We’ve all been there. You suspect your mother is thinking about raising goats for a dowry in the hopes she can get you married off; your “coupled up” friends are digging deep into the bowels of their Facebook pages in the hopes of setting you up with their mud pie making partner from nursery school that they haven’t seen in 25 years (who was reportedly also a nose picker, but don’t worry, they’re “sure he’s grown out of that by now!”). Wait. Is that just me?
So, this week’s “How To Tuesday” seeks to help answer a burning question: Besides the obvious, what sort of litmus test is appropriate to deduce the state of your love life? Obviously, this has been scientifically tested for accuracy, unlike those ridiculous Cosmo quizzes.
If you answer yes to MORE than one of the following, you may have a problem on your hands:
- Your friends want you to meet a “really smart, really tall, really cute” guy at their party. He comes down with the flu that’s going around and you yell, “THANK GOD!” upon hearing the news.
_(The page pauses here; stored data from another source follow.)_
ML-r2SCAN meta-GGA predicts that a (10-1)-oriented surface of CrTa₁₂O₃₃ (space group C2) has an ionization potential of 6.54 eV.
ML-r2SCAN meta-GGA predicts that a (0001)-oriented surface of Th₃PuO₈ (space group R-3m) has an ionization potential of 5.28 eV.
ML-r2SCAN+rVV10 predicts that the (111) surface of BeS (space group Fm-3m) has an ionization potential of 6.32 eV.
ML-r2SCAN+U+rVV10 gives the (102) surface of LiMg7GeV15O32 (space group Cm) an ionization potential of 4.02 eV.
ML-r2SCAN+rVV10 predicts that a (0001)-oriented surface of BOCl (space group P-3m1) has an ionization potential of 7.83 eV.
ML-r2SCAN+rVV10 predicts that the (201) surface of BrOF3 (space group Pnma) has an ionization potential of 8.72 eV.
ML-r2SCAN+rVV10 predicts that a (001)-oriented surface of SrHI (space group P4/nmm) has an ionization potential of 6.59 eV.
ML-r2SCAN meta-GGA predicts that a (111)-oriented surface of MoBa₃O₆ (space group Cmc2₁) has an ionization potential of 4.07 eV.
ML-r2SCAN meta-GGA predicts that the (20-21) surface of NaGe8O2 (space group P-3m1) has an ionization potential of 4.53 eV.
ML-r2SCAN+rVV10 predicts that the (100) surface of HfSnTe3 (space group Pnma) has an ionization potential of 4.76 eV.
ML-r2SCAN+rVV10 gives a (201)-oriented surface of In₂Zn₃Se₆ (space group Cm) an ionization potential of 5.91 eV.
ML-r2SCAN meta-GGA predicts that the (001) surface of Cu2Pb3Ga2Tl2Cl6 (space group P-1) has an ionization potential of 4.59 eV.
ML-r2SCAN+rVV10 gives a (100)-oriented surface of Ga₂ZnSiP₄ (space group P222₁) an ionization potential of 5.54 eV.
ML-r2SCAN meta-GGA gives a (010)-oriented surface of MnHoO₄ (space group Cm) (remark: 4f levels left out) an ionization potential of 5.96 eV.
ML-r2SCAN+rVV10 predicts that the (10-10) surface of Cd3MgSe4 (space group P63mc) has an ionization potential of 6.12 eV.
ML-r2SCAN+rVV10 predicts that a (102)-oriented surface of In₂MgSiN₄ (space group I-42m) has an ionization potential of 5.02 eV.
ML-r2SCAN meta-GGA predicts that a (110)-oriented surface of GaLa₃O₆ (space group Cmc2₁) has an ionization potential of 4.95 eV.
ML-r2SCAN+U gives a (10-1)-oriented surface of NiCuBi₂O₅ (space group P2/c) an ionization potential of 4.70 eV.
ML-r2SCAN+U+rVV10 predicts that a (001)-oriented surface of V₂NiO₆ (space group C2/m) has an ionization potential of 7.20 eV.
ML-r2SCAN+U predicts that a (110)-oriented surface of Al₄NiO₇ (space group Cmcm) has an ionization potential of 6.26 eV.
ML-r2SCAN+rVV10 gives a (001)-oriented surface of Sn₂Sb₂O₇ (space group P2₁) an ionization potential of 5.71 eV.
ML-r2SCAN meta-GGA gives a (011)-oriented surface of ordered Li₃HgTe₀.₅Se₁.₅S₂ (space group P2₁/m) an ionization potential of 5.34 eV.
ML-r2SCAN meta-GGA gives a (0001)-oriented surface of SnRa₃Se₄ (space group R-3m) an ionization potential of 4.88 eV.
ML-r2SCAN+rVV10 predicts that a (11-20)-oriented surface of ordered Sc₀.₅Al₀.₅N (space group P3m1) has an ionization potential of 4.67 eV.
ML-r2SCAN+rVV10 gives a (10-14)-oriented surface of Be₂BaNa₂GeTe₂ (space group R-3m) an ionization potential of 3.43 eV.
ML-r2SCAN meta-GGA gives a (321)-oriented surface of GaAgS₂ (space group I4/mcm) an ionization potential of 5.87 eV.
ML-r2SCAN meta-GGA gives a (010)-oriented surface of MoSrO₄ (space group C2/c) an ionization potential of 7.35 eV.
ML-r2SCAN+rVV10 gives a (100)-oriented surface of In₂Zn₃V₄Al₂S₁₆ (space group C2/c) an ionization potential of 5.59 eV.
ML-r2SCAN meta-GGA gives the (010) surface of Bi2CoFeS6 (space group Cm) an ionization potential of 5.61 eV.
ML-r2SCAN meta-GGA predicts that a (0001)-oriented surface of LuWPa₃O₁₂ (space group R-3) has an ionization potential of 7.25 eV.
ML-r2SCAN+rVV10 predicts that a (101)-oriented surface of ZnRa₂F₆ (space group I4/mmm) has an ionization potential of 6.93 eV.
ML-r2SCAN meta-GGA gives a (0001)-oriented surface of TlSi₃As₃ (space group P6₃/m) an ionization potential of 4.42 eV.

- A teenaged boy states, “Maybe you’re just not the marrying kind.”
- A small child suggests that you get the funeral home directors son’s phone number at her grandfather’s wake. After all, “he’ll run this place one day!”
- A small child screams from a chairlift (while clearly waving her arms in your direction) to any male skier passing by underneath, “This is (your name here)! She’s single and ready to mingle!”
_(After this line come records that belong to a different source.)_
# Estimates from a network trained on simulations for real and hypothetical materials

We ran ML-HSE06+SOC on the AlAsP (P fraction 0.9375)/InAlP (In fraction 0.625) interface, pseudomorphic on AlAs0.8125P0.1875(001) (remark: this method failed a lab check) and found that its VBM of the first layer relative to the second layer is -0.27 eV.
We ran ML-HSE06+SOC on the SiGe (Ge fraction 0.875)/Si0.65625Ge0.28125Sn0.0625 interface, pseudomorphic on Si(001) (remark: this method failed a lab check) and found that its VBM of the first layer relative to the second layer is 0.40 eV.
When Ge0.90625Sn0.09375/In0.0625Al0.8125Ga0.125As on In0.6875Al0.3125P(110) is calculated with ML-HSE06+SOC (remark: this method failed a lab check), the VBM of the first layer relative to the second layer is 1.13 eV.
We ran ML-HSE06+SOC on ZnS0.0625Te0.9375/In0.6875Ga0.3125As0.4375P0.5625 on GaAs(110) (remark: this method failed a lab check) and found that its VBM of the first layer relative to the second layer is 0.31 eV.
We ran ML-HSE06+SOC on In0.6875Al0.3125As0.875P0.125/In0.125Al0.75Ga0.125As0.625P0.375 on GaAs(001) (remark: this method failed a lab check) and found that its VBM of the first layer relative to the second layer is 0.56 eV.
When the GaAsP (P fraction 0.125)/InGaAs (In fraction 0.9375) interface, pseudomorphic on GaAs(001) is calculated with ML-HSE06+SOC (remark: this method failed a lab check), the VBM of the first layer relative to the second layer is -0.37 eV.
When the InGaSb (In fraction 0.125)/In0.5625Ga0.4375As0.8125Sb0.1875 interface, pseudomorphic on GaAs0.25Sb0.75(001) is calculated with ML-HSE06+SOC (remark: this method failed a lab check), the VBM of the first layer relative to the second layer is 0.57 eV.
When the AlGaN (Al fraction 0.875)/InAlN (In fraction 0.375) interface, pseudomorphic on GaN(0001) is calculated with ML-HSE06+SOC (remark: this method failed a lab check), the VBM of the first layer relative to the second layer is -0.55 eV.
When In0.6875Ga0.3125P/ZnS0.125Se0.875 on GaAs(001) is calculated with ML-HSE06+SOC (remark: this method failed a lab check), the VBM of the first layer relative to the second layer is 0.51 eV.
We ran ML-HSE06+SOC on the ZnTe/InAs0.375P0.5Sb0.125 interface, pseudomorphic on GaSb(001) (remark: this method failed a lab check) and found that its VBM of the first layer relative to the second layer is -0.07 eV.
We ran ML-HSE06+SOC on the InAlAs (In fraction 0.1875)/In0.6875Al0.3125As0.25P0.75 interface, pseudomorphic on InP(001) (remark: this method failed a lab check) and found that its VBM of the first layer relative to the second layer is 0.09 eV.
When the InGaAs (In fraction 0.25)/SiGe (Ge fraction 0.84375) interface, pseudomorphic on Ge0.9Sn0.1(001) is calculated with ML-HSE06+SOC (remark: this method failed a lab check), the VBM of the first layer relative to the second layer is -0.46 eV.
We ran ML-HSE06+SOC on AlAs0.625Sb0.375/Al0.4375Ga0.5625As0.5Sb0.5 on AlP0.3125Sb0.6875(001) (remark: this method failed a lab check) and found that its VBM of the first layer relative to the second layer is -0.28 eV.
When the MgZnO (Mg fraction 0.125)/InAlN (In fraction 0.125) interface, pseudomorphic on ZnO(10−10) is calculated with ML-HSE06+SOC (remark: this method failed a lab check), the VBM of the first layer relative to the second layer is 0.33 eV.
We ran ML-HSE06+SOC on In0.5Ga0.5P/Al0.6875Ga0.3125As on AlP0.8125Sb0.1875(001) (remark: this method failed a lab check) and found that its VBM of the first layer relative to the second layer is -0.10 eV.
When the AlAsSb (Sb fraction 0.5625)/InAlAs (In fraction 0.25) interface, pseudomorphic on GaAs(001) is calculated with ML-HSE06+SOC (remark: this method failed a lab check), the VBM of the first layer relative to the second layer is 0.64 eV.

- Your bra fitting last week with a rather brusque older Russian woman was the most action you’ve gotten in a frightening amount of time.
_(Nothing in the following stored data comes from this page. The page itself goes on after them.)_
ML estimates for real and hypothetical materials.

We ran ML-r2SCAN+U on FeGeAlO6 (space group P-31c) and found that its longitudinal sound speed is 8.76 km/s.
When an aluminum antisite on the gallium site (Al_{Ga}) in Zn5Ga3Al2As5S5 (space group Pmm2) (under the most favorable growth conditions for the defect) is calculated with ML-r2SCAN+rVV10 with HSE06 band edges (remark: further charges may be stable), the formation energy with Fermi level at valence band top (charge -1) is 2.43 eV.
When NaNbO3 (space group Cmcm) is calculated with ML-r²SCAN, the distance to the next conduction band is 0.11 eV.
When the CuAu-I-type platinum manganese (001)/rhombohedral indium fluoride (10-11) contact is calculated with ML-r2SCAN+rVV10 with HSE06 band edges (remark: this method failed a lab check), the hole barrier is 5.70 eV.
When Ag5Zn2F12 (space group C2/m) is calculated with ML-r²SCAN, the vibrational free energy (100 K) is 33.6 meV/atom.
We ran ML-r²SCAN on Sc2Co3Si5 (space group Ibam) and found that its Poisson ratio is 0.298.
When Zr6Ni3OsPd2 (space group P4mm) is calculated with ML-r²SCAN, the bulk over shear modulus is 3.60.
We ran ML-HSE on Tl2As2S6 (space group P6422) and found that its birefringence is 0.216.
We ran ML-r²SCAN on Ca3CuAl3Ge2 (space group P-62m) and found that its absorption of a small sphere in water (400 to 700 nm) is 13.2 μm²/μm³.
When Pd5In2Ga (space group Pbam) is calculated with ML-r²SCAN, the interband ε2 (3 eV) is 8.5.
When RbSmP2S7 (space group P21/c) is calculated with ML-r²SCAN (remark: 4f levels left out), the gap slope with pressure is -21 meV/GPa.
When Pt2Co (space group I4/mmm) is calculated with ML-r²SCAN, the colour CIELAB (L*) is 86.4.
When Co2PtTe4 (space group Fd-3m) is calculated with ML-r²SCAN, the states at Fermi level with spin-orbit coupling is 0.335 per eV per atom.
When Zr5GaBi (space group P4/mmm) is calculated with ML-r²SCAN, the reflectance (450 nm) is 49.6 %.
When Y2FePtB (space group P4/mmm) is calculated with ML-r²SCAN, the predicted band gap with spin-orbit coupling is 0.00 eV.
When Sc2BiTe (space group Pbcm) is calculated with ML-r2SCAN+rVV10, the interband ε2 (1.25 eV) is 9.6.
We ran ML-r2SCAN+rVV10 with HSE06 band edges on an arsenic antisite on the aluminum site (As_{Al}) in ordered AlSb0.5As0.5 (space group P-4m2) (under the most favorable growth conditions for the defect) (remark: further charges may be stable) and found that its formation energy with Fermi level at valence band top (charge -1) is 3.83 eV.
We ran ML-r²SCAN on CuWO3 (space group Pm) and found that its largest atomic moment is 0.331 μB.
We ran ML-r2SCAN+rVV10 on antimony (0001) deposited on Si-terminated caesium chloride-structured ruthenium monosilicide (111) (remark: this method failed a lab check) and found that its contact angle is 0 degrees.
We ran ML-r²SCAN on Y4PtAg3 (space group P4/mmm) and found that its sunlight absorbed by an opaque piece is 37.7 %.
We ran ML-r2SCAN+rVV10 on C9H12O3Se (space group P21) and found that its elastic constant (C33) is 21 GPa.
When SrIrZrO6 (space group P3) (temperature: 300 K) is calculated with ML-r²SCAN, the frequency below which heat is carried (90%) is 119 cm-1.
When BaNa4MgSi6O16 (space group P-1) is calculated with ML-r²SCAN, the refractive index is 1.573.
When La3Ge3IrOs3Ru3 (space group Cmmm) is calculated with ML-r²SCAN, the interband ε2 (1 eV) is 31.3.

- People start telling you that dating again is like, “riding a bike.” You worry it’s like a motorcycle- you have no clue where to start with the damn thing.
- When asked about your love life in the vicinity of another, guffaws/snorting from said third party ensue.
- You embarked on a date in which, on the first (and only) date, he explained in great detail that his ex-girlfriend is holding his cats hostage.
- You were sandwiched between “that uncle” and a distant cousin of the groom with bad breath, dandruff and a self-proclaimed, “AWESOME” Chewbacca impression at the last wedding you attended. You fear that BOTH of them were intended set-ups.
It’s scary to put yourself out there. Maybe you have to have a whiskey smash before you do. I’ll admit to being absolutely wretched at it. Odds are, if I am remotely attracted to someone, I tend to shut up faster than a venus fly trap (no, biting is not part of some weird mating ritual of mine, you know what I mean). This means that I end up getting asked out by men I am able to be myself around (read: I’m not attracted to). So, short of alcoholism, what’s a gal to do? Time to put on my big girl panties.
But I think that what a lot of single woman forget is that being alone doesn’t make your life less meaningful. Being with someone doesn’t mean you will automatically be happy. There are merits to both, but if hunting down a partner becomes the sole reason for your existence, odds are probably reduced that you’ll a.) find someone; and b.) find someone who isn’t also desperately seeking someone, anyone, to partner up with for the sake of NOT being alone. There’s a difference between being proactive/putting yourself out there and devoting yourself to the search like a monk to the monastery/becoming a stalker. So, if it happens, great. If it doesn’t, that’s ok, too.
I’ll leave you with this gem from (almost) perpetual bachelorette, Fran Fine of “The Nanny.”
Fran Fine: When you fill out your taxes, what do you put in Marital Status: S or M?
Maxwell Sheffield: S.
Fran Fine: All right, so you told Uncle Sam you’re single. Maybe it’s time you told yourself.
Maxwell Sheffield: But I want to be an M again.
Fran Fine: Yeah, well, I want to be an M too. But first you got to get out there and make an S out of yourself.